Upward Bound is a free year-round program that provides educational services and college preparatory assistance to high school students who meet eligibility requirements. Students begin the program their freshman year.

“I wish Upward Bound was available for everyone,” said Williams High School counselor Jim Powers. “They support the students all the way through their high school career with the intent on going to college or going to some sort of higher education institute after high school. The students get a lot of support.”

Upward Bound is funded by the U.S. Department of Education for northern Arizona high school students who attend either Flagstaff, Coconino, Williams or Winslow High Schools.

The program is designed to increase the retention and graduation rates of high school students who are low-income and/or first-generation college students (parents have not earned a four-year college degree).

“The college prep experience is foreign to most of them,” said Upward Bound Instructional Specialist Jacob Lesandrini.

According to their website, Upward Board provides educational services to ensure participants develop academic, emotional, social, motivational, cultural, leadership, and life-long learning skills necessary to graduate from high school, enroll in college, and earn an Associate’s or Bachelor’s degree.
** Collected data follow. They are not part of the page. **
{"compound": "Al_6/CH3–Si(111) (one CH3 on each top-layer Si atom)", "system": "minimum-energy surface-parallel geometry", "method": "r2SCAN+rVV10", "shortest Al-Al distance within the cluster [Å]": 2.49, "shortest distance to a surface H atom [Å]": 3.10, "net Hirshfeld spin moment on the cluster [μB]": 0.0, "adhesion energy against the free cluster frozen in this shape (positive if bound) [eV]": 0.68}
{"compound": "aluminum cluster (n = 5) on a bare GaN(10-10) substrate", "system": "minimum-energy surface-parallel geometry", "method": "r2SCAN+rVV10", "shortest Al-Al distance within the cluster [Å]": 2.67, "shortest distance to a surface N atom [Å]": 1.88, "net Bader charge on the cluster [e]": 4.71, "net Hirshfeld spin moment on the cluster [μB]": 0.6, "adhesion energy against the free cluster frozen in this shape (positive if bound) [eV]": 13.16}
{"compound": "cluster of 5 Al atoms on Al(111)", "system": "most stable structure that is 3D or stands on the surface", "method": "r2SCAN+rVV10", "shortest Al-Al distance within the cluster [Å]": 2.68, "shortest distance to a surface Al atom [Å]": 2.67, "net Hirshfeld spin moment on the cluster [μB]": 0.0, "adhesion energy against the free cluster frozen in this shape (positive if bound) [eV]": 7.26}
{"compound": "5-atom Al nucleus on an Ir(111) substrate", "system": "minimum-energy surface-parallel geometry", "method": "r2SCAN+rVV10", "shortest Al-Al distance within the cluster [Å]": 2.75, "shortest distance to a surface Ir atom [Å]": 2.45, "net Bader charge on the cluster [e]": 6.74, "net Hirshfeld spin moment on the cluster [μB]": 0.0, "adhesion energy against the free cluster frozen in this shape (positive if bound) [eV]": 16.00}
{"compound": "2-atom Al nucleus on a Rh(111) substrate", "system": "minimum-energy surface-parallel geometry", "method": "DFT (PBEsol)", "shortest Al-Al distance within the cluster [Å]": 2.81, "shortest distance to a surface Rh atom [Å]": 2.40, "net Bader charge on the cluster [e]": 2.36, "net Hirshfeld spin moment on the cluster [μB]": 0.0, "adhesion energy against the free cluster frozen in this shape (positive if bound) [eV]": 7.84}
{"compound": "aluminum cluster (n = 6) on a bare TiN(100) substrate", "system": "minimum-energy surface-parallel geometry", "method": "r2SCAN+rVV10", "shortest Al-Al distance within the cluster [Å]": 2.85, "shortest distance to a surface N atom [Å]": 1.95, "net Bader charge on the cluster [e]": 2.42, "net Hirshfeld spin moment on the cluster [μB]": 0.0, "adhesion energy against the free cluster frozen in this shape (positive if bound) [eV]": 10.61}
{"compound": "Al_3 cluster on uncovered β-Si3N4(0001)", "system": "most stable structure that is 3D or stands on the surface", "method": "r2SCAN+rVV10", "remark": "the surface is metastable, as it has a lower form", "shortest Al-Al distance within the cluster [Å]": 2.47, "shortest distance to a surface N atom [Å]": 1.84, "net Hirshfeld spin moment on the cluster [μB]": 0.9, "adhesion energy against the free cluster frozen in this shape (positive if bound) [eV]": 7.58}
{"compound": "6-atom aluminum nucleus on α-cristobalite SiO2(101) bearing 4.9 single (non-geminal) silanols per nm²", "system": "most stable structure that is 3D or stands on the surface", "method": "r2SCAN+rVV10", "remark": "may include a change of the surface itself", "shortest Al-Al distance within the cluster [Å]": 2.50, "shortest distance to a surface O atom [Å]": 1.98, "net Hirshfeld spin moment on the cluster [μB]": 0.0, "adhesion energy against the free cluster frozen in this shape (positive if bound) [eV]": 1.70}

harmonic transition-state theory on optB88-vdW//rev-vdW-DF2 run on reaction CpH* → (Cp)* + H* on Si-terminated TiSi(210) (axes b < c < a) (remark: the same calculation in rev-vdW-DF2 missed its lab check on barriers; the saddle is mainly another motion than the bond's breaking) finished: log10(k_f/s⁻¹) at 200 °C = 10.2, log10(k_f/s⁻¹) at 300 °C = 10.7, log10(k_f/s⁻¹) at 400 °C = 11.1, log10 of the reverse rate constant in s⁻¹ at 300 °C, per site at unit coverages = 3.6, base-10 logarithm of the reactive sticking coefficient at 300 °C = -0.1
r2SCAN run on InGaZnO₄ in a low-density amorphous state at 5.53 g/cm³, O atom (bonded to 1 In, 1 Ga and 1 Zn; 3.94 Å from the defect) at an O vacancy (charge 0; the missing O was bonded to 3 In and 1 Ga; nearest metals In at 2.2 Å, Ga at 2.2 Å, In at 2.4 Å, In at 2.8 Å and In at 3.0 Å) (remark: such values missed their lab check; a learned potential made the glass) finished: nuclear quadrupole coupling constant C_Q of ¹⁷O = 4.89 MHz, electric field gradient asymmetry parameter = 0.17
HSE06 on r2SCAN geometries run on amorphous oxide with a metal composition of In:Ga:Zn = 2:3:1, In atom (neighbours O at 2.04, 2.16, 2.24, 2.28 and 2.39 Å; nearest metal Zn at 3.24 Å; 3.01 Å from the defect) at interstitial H (charge +1; as a hydroxyl; nearest metals Ga at 2.6 Å, In at 2.6 Å, Ga at 2.7 Å, In at 2.8 Å and In at 3.0 Å) (remark: such values missed their lab check, which had only other elements; a learned potential made the glass) finished: C_Q (e²qQ/h) of ¹¹⁵In = 281 MHz, electric field gradient asymmetry parameter = 0.12
r2SCAN+rVV10 run on amorphous Si₃N₄ with 4.3×10¹⁴ cm⁻² NH₂ and 4.3×10¹⁴ cm⁻² NH, reaction N-H* + Ta(NMe2)5 → N-Ta(NMe2)4* + HNMe2 (Ta(NMe2)5 = pentakis(dimethylamido)tantalum), surface cell area 1.16 nm² (remark: this method missed its lab check on barriers; its edge-sharing tetrahedra may be unusually reactive; one patch of a glass that a learned potential made; the slab has a lower form) finished: reaction barrier from the adsorbed state = 0.65 eV, E_TS relative to the separated reactants = -0.40 eV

Computed values

Pb$_{4}$Si$_{4}$Ge$_{3}$C$_{5}$ [Imm2] was studied in WC (remark: doubtful: it includes the strain energy of another functional's geometry), where its E$_{mix}$ (ref. PbSiGe$_{2}$ and PbSiC$_{2}$, both Amm2) equals 40.04 meV per atom.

“I would recommend that for anyone,” Power said. “Every student that was involved in Upward Bound last year is in college now.”

Students who are interested in the program enroll in the fall of their freshman year of high school. Students complete an application, provide a copy of their parent’s federal income taxes and collect three teacher evaluations. The parents and students must also complete a short essay.

Once a student is accepted into the program, they complete six portfolios each year and attend a four-week residential academy on the NAU campus each summer.

The portfolio units assist students with post-secondary education and subsequent career pursuits. The students complete about one unit each month.

“During the year we travel out to the schools and meet with the kids one-on-one,” Lesandrini said. “We talk to them about how things are going, how soccer is going, etc. Then we go over their grades and check their units with them.”

Students participate in the portfolio program after completing their first year of the academy. With the successful completion of each unit, they are eligible for a stipend.

Sophomore and junior portfolio students in good academic standing are eligible for a college visitation trip. Senior portfolio students in good academic standing are invited to attend a college visitation trip. All portfolio students in good academic standing are also eligible for cultural and leadership activities planned by Upward Bound.

“Students go to NAU in the summer for a four-week program,” Lesandrini said. “They stay in the dorm and eat at the student cafeteria. They attend a couple of classes and work out at the rec center. We try to simulate the college experience for them.”

Students who successfully complete the program will earn one credit of a high school elective. Third year students enroll at Coconino Community College and receive college credit.

Academic year seniors do not attend the academy but are encouraged to attend a summer bridge program at the institution to which they have been accepted.

Williams High School Upward Bound representative Laci Karlsberger encourages all eligible freshmen to participate in the program.

“The biggest obstacle to acceptance in the program is incomplete applications,” she said.